7 supply chain lessons from Hyundai’s child labor problem

by David Shillingford

Amid the accusations and finger pointing at Hyundai for child labor violations, there are seven important and urgent lessons for supply chain leaders. Let me unpack them:

1. Almost all multinational companies today are prioritizing human rights risk. It is (or should be) a boardroom-level discussion for every company because of the level of reputational risk. And as more global legislation is put in place around forced labor, this increased compliance risk further increases the reputational risk. 

2. This type of risk has traditionally fallen within the purview of legal and compliance functions and more recently ESG groups. But leading companies are adding this expertise to their supply chain teams. If it is necessary to quickly sever ties with a supplier, that is both an operational risk and a reputational one.

What you can’t see can hurt you.

3. Analyzing Human Rights risk at the “country level” is a helpful filter but it is not enough. Child labor is most prevalent in low-income countries, but it is by no means only a low-income country problem. 

4. Using traditional ‘media monitoring’ is important but it is not enough. It is necessary to use built-for-purpose analytics that combine human and artificial intelligence to also monitor non-traditional digital and non-digital sources of information. In Hyundai’s case there was a public, digital record of a problem on August 22nd when the Department of Labor filed a complaint against SL Alabama LLC over child labor violations.

5. Some of the finger-pointing is towards intermediaries. In supply chains, by definition, there is nearly always an intermediary, but this is no longer being taken as an excuse by both the public and by government agencies; the recent UFLPA legislation is an example.  Knowing your sub-tier supply base is no longer just valuable, it is necessary, and the technology exists to take on this significant challenge.

Ok, now what?

6. Knowing that there is a problem is the first step, but simply cutting ties with a supplier does not address the root cause. Hope for Justice is a great example of an organization that companies can partner with to make an impact in addressing this enormous challenge.

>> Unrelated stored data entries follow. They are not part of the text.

| compound | symmetry | functional | result |
|---|---|---|---|
| NbV4Sn | F-43m, No. 216 | DFT (r2SCAN) | states at the Fermi level 1.43 per eV per atom |
| V3OF11 | P1, No. 1 | r2SCAN+U+rVV10 | magnetisation 0.13 T |
| Sr6(BP4O16)(PO4) | I-4c2, No. 120 | DFT (r2SCAN) | gap slope with pressure 59.8 meV/GPa; calculated gap slope with log volume -4.43 eV; calculated least direct gap slope with log volume -4.00 eV; hydrostatic bulk modulus 74.1 GPa |
| Zr2V3Pt | P6_3/mmc, No. 194 | DFT (r2SCAN) | mean Bader charge (Zr) 1.30 e; mean Bader charge (V) -0.02 e; mean Bader charge (Pt) -2.56 e |
| CaYF5 | C2/c | DFT (r2SCAN) | mean electron mass 2.20 electron masses |
| SrMgIr | Pnma | DFT (r2SCAN) | reflectance (450 nm) 51 %; reflectance (550 nm) 50 %; reflectance (633 nm) 51 %; reflectance (650 nm) 51 % |
| MgCrPuO6 | P2_1/c, No. 14 | DFT (r2SCAN) | sizes of spin moments (with spin-orbit coupling, Cr) 0.84 μB; sizes of spin moments (with spin-orbit coupling, Pu) 2.42 μB |
| CaMg4Ag2 | Cmmm, No. 65 | DFT (r2SCAN) | interband ε2 (0.5 eV) 102; interband ε2 (0.75 eV) 45; interband ε2 (1 eV) 24; interband ε2 (1.25 eV) 16; interband ε2 (1.5 eV) 11; interband ε2 (2 eV) 7.8 |
| Ba2Mg12Al5 | R-3m, No. 166 | DFT (r2SCAN) | field gradient Vzz (Ba) -0.27 ×10²¹ V/m²; field gradient's asymmetry (Ba) 0.00; quadrupole coupling size (Ba) 1.52 MHz; highest NQR line (Ba) 0.760 MHz |
| La5Zn5Ga2 | C2/m, No. 12 | DFT (r2SCAN) | states at the Fermi level 0.84 per eV per atom |
| KSr2PuCl8 | P2/m, No. 10 | r2SCAN+rVV10 shifted to the HSE06 gap | refractive index at 589 nm (perpendicular to the ab plane) 1.60; refractive index at 589 nm (along a) 1.61; refractive index at 589 nm (along b) 1.63 |
| CsRbMnF5 | Pmmm | r2SCAN+U shifted to the HSE06 gap | refractive index at long wavelengths 1.46; electronic permittivity 2.13; refractive index at 589 nm 1.47; birefringence at long wavelengths 0.038; birefringence at 589 nm 0.040; Abbe number 65 |
| CaPdZn2 | Cmcm, No. 63 | DFT (r2SCAN) | states at the Fermi level 0.47 per eV per atom |
| Sc2Ir5Sb | Pbam, No. 55 | DFT (r2SCAN) | volume 16 Å³ per atom |
| CsTlB2I8 | R-3, No. 148 | r2SCAN+rVV10 | electrons per atom (filled shells, I 5p) 5.1; band centre from the valence band top (filled shells, I 5p) -1.57 eV |
| SrSi7P10 | P1, No. 1 | DFT (r2SCAN) | mean Bader charge (Sr) 1.58 e; mean Bader charge (Si) 2.07 e; mean Bader charge (P) -1.60 e |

Computed values

Formula	Space group	System	measured	Functional	Remark	Result
HfZrTa<sub>2</sub>Se<sub>8</sub>	C2/m, #12	atomically thin sheet, 2 ML	-	r²SCAN+D3(BJ)	-	electron work function 5.00 eV
Ti5V7	P-3m1	(10-10) surface, 8.6 Å film	-	HSE12s	doubtful: it includes the strain energy of another functional's geometry	surface energy γ 1.85 J m-2
Cu<sub>2</sub>CdGeS<sub>3</sub>Se	Cm, #8	(010)-oriented surface, d<sub>slab</sub> = 7.8 Å	-	PBEsol	-	electron affinity χ 4.25 eV
Nb<sub>2</sub>NiGe<sub>2</sub>	C2/m, #12	(001)-oriented surface, d<sub>slab</sub> = 8.2 Å	-	r²SCAN+rVV10	-	electron work function 4.15 eV
TaMoCo<sub>5</sub>Pt	Amm2, #38	-	-	PBEsol+DMFT	-	maximum PM-phase persistent d-shell moment 0.344 Bohr magnetons; maximum instantaneous local moment of a d shell 1.786 Bohr magnetons
V<sub>3</sub>W<sub>2</sub>Mo<sub>3</sub>	Immm, #71	-	-	PBEsol	without LO-TO splitting	highest Γ-point phonon frequency 293 cm⁻¹
Zr<sub>5</sub>Ge<sub>3</sub>O	P6<sub>3</sub>/mcm, #193	neutral Va<sub>O</sub>, 36-atom host supercell	-	r2SCAN	-	near-Fermi-level density of states (DOS, window half-width ≈ 0.4 eV) 0.426 states/eV per atom
MgCdHgS<sub>3</sub>	Imm2, #44	(010)-oriented surface, d<sub>slab</sub> = 10.3 Å	-	r²SCAN+rVV10+SOC	-	ionization potential (IP) 6.03 eV
Ag2BeSe4Sn	I-42m	-	-	PBEsol	-	cell volume per atom 23.8 A^3/atom
chalcopyrite-type zinc silicon phosphide	-	Br<sub>P</sub>, site fraction 1/16	undoped ZnSiP2 (chalcopyrite, I-42d): band gap 2.07 eV (298 K, pseudodirect, possibly indirect)	DD-r²SCANH	-	calculated width of the largest electronic gap close to E<sub>F</sub> 0.982 eV; calculated electronic gap between occupied and empty levels 0.659 eV
MnCu2Al Heusler alloy	Fm-3m	Si substituting for Al, 25% Si	-	r²SCAN+rVV10	-	near-Fermi-level density of states (DOS, window half-width ≈ 0.4 eV) 0.285 states/eV per atom; net spin magnetisation per cell 15.09 Bohr magnetons; maximum site-projected spin moment 3.876 Bohr magnetons
MgBeZnTe3	P3m1	(11-20) surface, 6.4 Å film	-	r2SCAN	-	ionization potential (IP) 5.70 eV
Sr<sub>2</sub>Ag<sub>2</sub>ZrS<sub>5</sub>	C2/m, #12	(010)-oriented surface, d<sub>slab</sub> = 3.9 Å	-	TASK	-	electron affinity χ 2.01 eV
SrCoN<sub>2</sub>	Cmce, #64	-	-	PBEsol	-	cell volume per atom 13.5 A^3/atom
ZrSnS<sub>2</sub>Se<sub>2</sub>	P-3m1, #164	Sb<sub>Sn</sub>, site fraction 1/4	-	r²SCAN+D3(BJ)	doubtful: the moment doesn't fit the electron count, so bands are partly filled on this k-mesh	net spin magnetisation per cell 0.556 Bohr magnetons; maximum site-projected spin moment 0.089 Bohr magnetons
MgZn<sub>3</sub>Se<sub>3</sub>Te	R3m, #160	Cu<sub>Zn</sub> (site 3 of 3), site fraction 1/12	-	HSE06	doubtful: a missing or small moment may come from starting with too little spin, or none	calculated width of the largest electronic gap close to E<sub>F</sub> 1.354 eV; net spin magnetisation per cell 0.000 Bohr magnetons; maximum site-projected spin moment 0.000 Bohr magnetons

Calculated properties

* PdCu3/Si(111) stack: r²SCAN interface energy 0.47 J/m²
* cubic HfO2(110) (distorted by relaxation)/cubic Pt(110) interface, which rearranged: r²SCAN+rVV10 (remark: this method missed its lab check) static dielectric constant κ of the film's parent bulk crystal perpendicular to the interface 31.9, ion-clamped dielectric constant of the film's bulk crystal perpendicular to the film plane 4.93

Simulation summary

wurtzite gallium mononitride (P6$_3$mc, hexagonal), N-site Ge, charge 0, spin 1/2, about C1 symmetry, nucleus: Ga with 3 N at 1.93 to 1.96 Å and 1 Ge at 2.26 Å, 2.26 Å from the atom with the most spin; DD-PBE0 on HSE06 geometries; quadrupole coupling eQVzz/h of ⁶⁹Ga 9.96 MHz; net spin on the atom (in its Voronoi cell) 0.038 electrons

DFT results

## LiBaSnGe [Cmcm]
r²SCAN results
net magnetization: 0.0 Bohr magnetons per atom

## Li<sub>2</sub>PdTl [F-43m]
r²SCAN results
net magnetization: 0.0 Bohr magnetons per atom

## Lu<sub>2</sub>NbMoC<sub>4</sub> [R-3m]
r²SCAN results
net magnetization: 0.0 Bohr magnetons per atom

## cubic perovskite RbMgF3 [Pm-3m]
r2SCAN+rVV10 results
net magnetization: 0.0 Bohr magnetons per atom

## yttrium sesquichloride [C2/m]
r2SCAN+D4 results
net magnetization: 0.0 Bohr magnetons per atom

## HfZr<sub>2</sub>N<sub>4</sub> [R-3m]
r2SCAN+rVV10 results
net magnetization: 0.0 Bohr magnetons per atom

## CaMgGa<sub>3</sub> [I-4m2]
r²SCAN results
net magnetization: 0.0 Bohr magnetons per atom

## KPdH<sub>2</sub> [P4/mmm]
r²SCAN results
net magnetization: 0.0 Bohr magnetons per atom

## YAgS<sub>2</sub> [I4<sub>1</sub>md]
HSE06 results
net magnetization: 0.0 Bohr magnetons per atom

## ScSiTe<sub>3</sub> [R-3]
r2SCAN+D4 results
net magnetization: 0.0 Bohr magnetons per atom

## CsHg<sub>2</sub>I<sub>5</sub> [I4/mcm]
r2SCAN+rVV10 results
net magnetization: 0.0 Bohr magnetons per atom

## In2ZrCl6 [P-31m]
r2SCAN+rVV10 results
net magnetization: 0.0 Bohr magnetons per atom

## CaRu<sub>2</sub>Si<sub>2</sub> [I4/mmm]
r2SCAN+rVV10 results
net magnetization: 0.0 Bohr magnetons per atom

## ZrNb<sub>4</sub> [I4/mmm]
r²SCAN results
net magnetization: 0.0 Bohr magnetons per atom

## brannerite CeTi<sub>2</sub>O<sub>6</sub>
r2SCAN+rVV10 results
net magnetization: 0.0 Bohr magnetons per atom

## KTcO<sub>3</sub> [Pm-3m]
PBEsol results
net magnetization: 0.0 Bohr magnetons per atom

crystal  symmetry  system  theory  remark  result  experimental value
CsH$_{4}$MnO$_{2}$F$_{4}$  C2/c  neutral point defect V$_\text{H}$ (site 2 of 2), 24-atom cell  HSE06  doubtful  calculated largest spacing between adjacent energy levels near the Fermi level 3.352 eV  -
intermetallic UAu$_{2}$  P6/mmm  -  GAM  not the ground state  DOS within ~0.2 eV of E$_{F}$ 1.788 states/eV per atom; average Fermi velocity 2.002 10⁵ m/s; spin polarization near the Fermi level 57.24 %; maximum spin magnetic moment on a single atom 2.970 μ_B  ordered moment 1 μB (for U, 2 K, magnetometry and neutron diffraction)
YBO$_{2}$Se (100)  Cmc2$_{1}$  5.6 Å film  vdW-DF  doubtful: it includes the strain energy of another functional's geometry  surface energy γ 0.4 J m-2  -
Pd$_{7}$Te (palladium telluride)  Fm$\bar{3}$m  neutral point defect V$_\text{Pd}$ (next to 12 Pd), 32-atom cell  PBEsol  -  DOS within ~0.4 eV of E$_{F}$ 1.208 states/eV per atom  -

Computed values

At the r2SCAN on r2SCAN+rVV10 geometries level, an N atom (bonded to 2 H and C, and to Si of the surface) of intact adsorbed aniline on bare β-Si3N4 (0001) surface (coverage 0.67 per nm²) (remark: the surface is metastable, as it has a lower form) shows a Bader charge of N (ground state) of -1.43 e, a Bader charge of N (with the core hole, counting its charge) of -1.35 e and an adsorbate's gain of Bader electrons with the core hole (which overstates the charge transfer) of 0.28.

DFT results

- Pt2 Si3 Ta1 (No. 26), in the VPt$_2$Si$_3$ lattice: LDA computed E$_g$ 0.00 eV
- ScN (P63/mmc): HSE06 computed E$_g$ 1.43 eV [measured: ScN (Fm-3m): band gap = 0.9 eV]
- Pt1 S4 Ta1 (No. 10), under an applied pressure of 0.5 GPa: LDA computed E$_g$ 0.00 eV
- β-GaS (No. 194), (0001) plane strained biaxially by -2.25%, remaining dimensions unchanged: HSE06@PBE computed E$_g$ 2.34 eV [measured: unstrained GaS (beta polytype, hexagonal, P63/mmc): band gap = 2.53 eV (300 K, photomodulated reflectance)]
- zinc-blende HgSe (F-43m): r²SCANh computed E$_g$ 0.00 eV [measured: band gap = 0.0 eV (zero-gap material)]
- PbCdSiTe4 (R3m): LAK computed E$_g$ 0.00 eV
- Mo1 Te4 W1, sheet, ε$_{biax}$ = -0.75% in plane: PBE computed E$_g$ 0.00 eV
- tetragonal PbTiO3 (P4mm), on the lattice of BaTiO3: GW (G0W0 from PBE) computed E$_g$ 3.35 eV
- GaAs (Pa-3), on the lattice of InAs: mBJ computed E$_g$ 0.00 eV [measured: unstrained GaAs (phase not stated): band gap = 1.4 eV (direct, absorption edge)]
- cubic perovskite BaTiO$_3$, biaxially strained by -1.5% in the (001) plane: GW (G0W0 from PBE) computed E$_g$ 3.10 eV [measured: unstrained BaTiO3 (Pm-3m): band gap = 3.41 eV (thermal gap from high-temperature equilibrium conductivity (above 600 C), conductivity minimum vs PO2)]
- Ge1 O4 Si1 (No. 113), (001) plane strained biaxially by +2.4%, remaining dimensions unchanged: HSE06@PBE computed E$_g$ 4.43 eV
- Hf2 K1 O6 Sc1 (No. 121): r²SCANh computed E$_g$ 4.55 eV
- PtPdSi2 (Pm): PBEsol computed E$_g$ 0.00 eV
- InGaN2 (P3m1), P3m1 order with 38% unlike pairs: PBEsol computed E$_g$ 0.24 eV [measured: In0.5Ga0.5N (alloy, wurtzite, P63mc): band gap = 1.75 eV (film, 295 K, optical absorption)]
- HfReSe4 (P2/m), at 4 GPa: LAK computed E$_g$ 0.00 eV
- CuPt-ordered Ga$_2$PAs: PBE0 computed E$_g$ 2.61 eV [measured: Ga2PAs (alloy, F-43m): band gap = 2.0 eV (300 K)]
- Al3 Au1 (No. 221): PBEsol computed E$_g$ 0.00 eV
- monoclinic K$_2$SnBr$_6$: PBE computed E$_g$ 1.80 eV
- Al3 Ir1 (No. 166): vdW-DF-cx computed E$_g$ 0.00 eV
- Cd1 Hg1 S1 Te1 (No. 25), biaxially strained by -0.5% in the (001) plane: WC computed E$_g$ 0.00 eV
- Al1 Mo2 Na1 O8 (No. 3): HSE06@PBE computed E$_g$ 4.10 eV [measured: Al1 Mo2 Na1 O8 (monoclinic, C2/c): optical gap = 4.5 eV (ceramic, diffuse reflectance)]
- N2 Si1 Zn1 (No. 160): HSE03 computed E$_g$ 1.60 eV
- In1 N4 Sc2 Y1 (No. 99), biaxially strained by -1.5% in the (001) plane: PBEsol computed E$_g$ 0.32 eV
- N4 Si2 Zr1 (No. 6), in the GeSi$_2$N$_4$ lattice: PBE0@PBE computed E$_g$ 3.46 eV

Ca2O8Pt3 (C2/m) was studied in r2SCAN meta-GGA, where its spin-orbit-corrected cohesive energy E_coh equals 4.80 eV/atom.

Calculated properties

| Crystal | Symmetry | Case | Functional | Remark | Result |
|---|---|---|---|---|---|
| FeScF6 | #148 | - | MACE-MPA-0 (machine-learned potential) | - | C44 43.28 GPa; polycrystalline Poisson's ratio ν (Hill average) 0.124; longitudinal wave velocity of the polycrystalline aggregate 5.257 km/s; polycrystalline transverse sound velocity 3.445 km/s; Debye temperature from elastic wave velocities 452.6 K |
| Hg3S2Se | Pmn21 | - | LDA | - | average volume per atom 25.8 Å³/atom |
| Fr2TlGaCl6 | Fm-3m | on the lattice of Fr2TlInCl6 | HSE06 | - | lowest optical-branch frequency at the BZ center (negative for an imaginary mode) 17.38 cm⁻¹ |
| Y4LiZn | #123 | - | MACE-MPA-0 (machine-learned potential) | - | isotropic shear modulus μ (Hill approximation) 21.80 GPa; modulus of elasticity (Hill average) 54.23 GPa; C11 69.87 GPa; C12 22.18 GPa; C13 25.13 GPa; C33 41.41 GPa |
| TiV2MoO6 | #146 | +2.4% biaxial strain parallel to (11-20), zero out-of-plane strain | PBEsol | doubtful: two programs disagree under PBEsol | E_strain 18.04 meV per atom |
| C3IN | P21/m | at 6 GPa | r²SCAN+D3(BJ) | - | average volume per atom 15.9 Å³/atom |
| PdRh2Pt | #119 | - | PBEsol | - | enthalpy of formation 0.02 eV/atom |
| Cd4SeTe3 | Pm | -1% biaxial strain in the (001) plane | HSE06 | - | calculated minimum direct band gap 1.300 eV; E_strain 1.353 meV per atom; mean in-plane stress (negative in compression) -0.644 GPa |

Task: estimate the r²SCAN result for TaAg3Pt (space group Cm) (remark: doubtful: the cell and its end members may not have kept one structure).
Answer: energy of mixing from TaAg4 and TaPt4 in the I4/m structure -148.0 meV/atom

Computed values

Compound & Symmetry & System & measured & Theory & Volume [Å³/atom] \\
\hline
Cu$_2$Ti$_3$ & #139 & - & - & mBEEF & 14.6 \\
PtNiF$_6$ & #148 & -1.5% biaxial strain in the (10-10) plane & unstrained PtNiF6 (R-3): volume 12.00 Å³/atom (diffraction) & DFT-HSE06 & 12.3 \\
GaAl$_2$CuLa & #107 & +3% biaxial strain in the (001) plane & - & DFT-HSE06 & 20.1 \\
rhombohedral Bi2Se3 & R-3m & -1.5% uniaxial strain along [0001] & unstrained Bi2Se3 (R-3m): volume 28.38 Å³/atom (diffraction) & GFN1-xTB (tight binding) & 25.5 \\
GaNaFr$_2$Cl$_3$F$_3$ & #42 & - & - & optB88-vdW & 24.0 \\
SnAlPt$_5$ & #123 & - & - & DFT-HSE06 & 16.6 \\
Sn$_2$YCd & #123 & - & - & DFT-PBEsol & 23.9 \\
AgCuAl2Se4 & I-42m & - & - & r2SCAN+D3(BJ)-ATM & 22.8 \\
Al$_2$GaP$_3$ & #156 & - & - & DFT-PBEsol & 20.3 \\
SrMg2Al2 & I4/mmm & - & - & DFT-HSE06 & 25.7 \\
AgRb$_2$Cs$_3$Sb$_2$ & #166 & - & - & rev-vdW-DF2 & 44.2 \\
HgHf$_2$I$_2$Br$_2$ & #12 & - & - & DFT-PBEsol & 30.7 \\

7. We as consumers have an important role to play. We cannot preach “Planet, People, and Profit” if we as consumers are not prepared to act differently. It’s hard to do because of the opaque nature of what we buy but we need to be more aware and ask more questions. 

This case offers supply chain executives an opportunity. It would be naïve to think that this problem can easily be solved, but it would be wrong to look the other way just because it’s hard.